The integrating factor of the differential equation $2x\frac{dy}{dx}-y=3$ is

• A. $\sqrt{x}$
• B. $\dfrac{1}{\sqrt{x}}$
• C. $e^x$
• D. $e^{-x}$

Hint:

For linear differential equations of the form \(\frac{dy}{dx}+Py=Q\), the integrating factor is always \(e^{\int Pdx}\).

Answer 1

The Correct Option is B

The given differential equation is:

\(2x\frac{dy}{dx} - y = 3\)

To solve this, we'll first write it in the standard linear differential equation form:

\(\frac{dy}{dx} + P(x)y = Q(x)\)

Rearranging the given equation:

\(2x\frac{dy}{dx} = y + 3\) 
\(\frac{dy}{dx} = \frac{y + 3}{2x}\) 
\(\Rightarrow \frac{dy}{dx} - \frac{1}{2x} y = \frac{3}{2x}\)

Here, we have:

\(P(x) = -\frac{1}{2x}\) and \(Q(x) = \frac{3}{2x}\)
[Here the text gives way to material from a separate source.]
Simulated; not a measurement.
{"formula": "Ru2VSi", "space_group": "Fm-3m", "property": "relaxed structure and ground state", "method": {"name": "PBEsol", "program": "dft", "in_general": "The crystal is relaxed with density functional theory in a plane-wave PAW code, using PBEsol, a GGA functional, with spin. DFT starts from a learned potential's guess (PET-MAD or PET-OMat) where that lies near the starting structure, and from the starting structure too where the guess goes far. A few collinear magnetic orders are tried wherever a moment survives, and the relaxation keeps the starting symmetry unless such an order lowers it. All this is at 0 K, for perfectly ordered crystals, without zero-point energy, spin–orbit coupling, a Hubbard U or long-range dispersion forces."}, "values": {"volume_Å3_per_atom": 12.65, "density_g_per_cm3": 9.23, "formation_energy_eV_per_atom": -0.59, "band_gap_eV": 0.0, "magnetic_order": "antiferromagnetic", "net_spin_moment_μB_per_formula_unit": 0.0, "largest_atomic_spin_moment_μB": 0.74}, "structure": {"cell": {"a": 5.871}, "sites": [["Ru", "8c", 0.25, 0.25, 0.25], ["V", "4a", 0, 0, 0], ["Si", "4b", 0.5, 0.5, 0.5]], "relaxed_in": "PBEsol", "starting_structure": "a calculated one from the Materials Project", "before_relaxation": {"space_group": "Fm-3m", "cell": {"a": 5.907}, "sites": [["Ru", "8c", 0.25, 0.25, 0.25], ["V", "4a", 0, 0, 0], ["Si", "4b", 0.5, 0.5, 0.5]]}}, "notes_on_the_results": {"notes": ["Relaxed Ru₂VSi: space group Fm-3m, 4 atoms in the primitive cell, 12.65 Å³ per atom, 9.23 g/cm³", "Neighbours: Ru has 4 Si at 2.54 Å, 4 V at 2.54 Å and 6 Ru at 2.94 Å. V has 8 Ru at 2.54 Å and 6 Si at 2.94 Å. Si has 8 Ru at 2.54 Å and 6 V at 2.94 Å.", "Formation energy: −0.590 eV per atom, from hcp Ru (space group P6_3/mmc), bcc V (space group Im-3m) and Si (space group Fd-3m).", "Magnetism: antiferromagnetic, with no net moment. Spins are opposed in 2/3 of the V–V pairs at 4.15 Å and in none at 5.87 Å. The spins form alternating (100) layers, 2.9 Å apart. The moments within atomic spheres, whose radii are about 0.4 of each atom's shortest bond and so grow with it, are V ±0.74 μB.", "This is the lowest state found from five collinear starts. On the structure relaxed from parallel spins, rougher runs with fewer k-points give the states these energies in meV per V, by the share of V–V pairs that are opposed: this order (2/3 at 4.15 Å and none at 5.87 Å), −9.9; parallel, 0; half at 4.15 Å and all at 5.87 Å, +0.6; 2/3 at 4.15 Å and 1/3 at 5.87 Å, +4.2. With each relaxed and with the full k-points, this state lies 12.7 meV per V below parallel spins. The list leaves out the state without moments, which lies at +38.", "Band gap (PBEsol): none, so it is a metal. The density of states at the Fermi level, averaged over about 0.1 eV, is 0.57 per eV per atom."]}, "run_times": {"this_calculation": ["The learned potential PET-OMat, first guess at the structure, which DFT may not use (4 atoms): 7 s on 4 vCPUs (Intel Xeon).", "PBEsol single point, 9 runs: from 6 s (4 atoms, 9×9×9 k-mesh, spin-polarised, light settings) to 23 s (8 atoms, 2,048 k-points, spin-polarised) on 4 vCPUs, summing to 1.8 min.", "PBEsol relaxation, 2 runs (4 atoms, spin-polarised, 4 steps): 15 s (9×9×9 k-mesh) and 17 s (16×16×16 k-mesh) on 4 vCPUs.", "PBEsol relaxation (8 atoms, 2,048 k-points, spin-polarised, 4 steps): 9 s on 16 vCPUs (AMD EPYC).", "PBEsol single point with band energies (8 atoms, 2,048 k-points, bands at 207 k-points, spin-polarised): 14 s on 16 vCPUs (Intel Xeon).", "Together these used 16 vCPU-minutes."]}}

The integrating factor (IF) is given by:

\(IF = e^{\int P(x) \, dx}\)

Substituting the value of \(P(x)\):

\(IF = e^{\int -\frac{1}{2x} \, dx}\)

Calculate the integral:

\(\int -\frac{1}{2x} \, dx = -\frac{1}{2} \int \frac{1}{x} \, dx = -\frac{1}{2} \ln|x|\) 
\(= \ln\left(|x|^{-\frac{1}{2}}\right)\)

Thus, the integrating factor is:

\(IF = e^{\ln\left(|x|^{-\frac{1}{2}}\right)} = |x|^{-\frac{1}{2}}\)

Assuming \(x > 0\), we have:

\(IF = x^{-\frac{1}{2}} = \frac{1}{\sqrt{x}}\)

Hence, the integrating factor of the given differential equation is: \(\frac{1}{\sqrt{x}}\).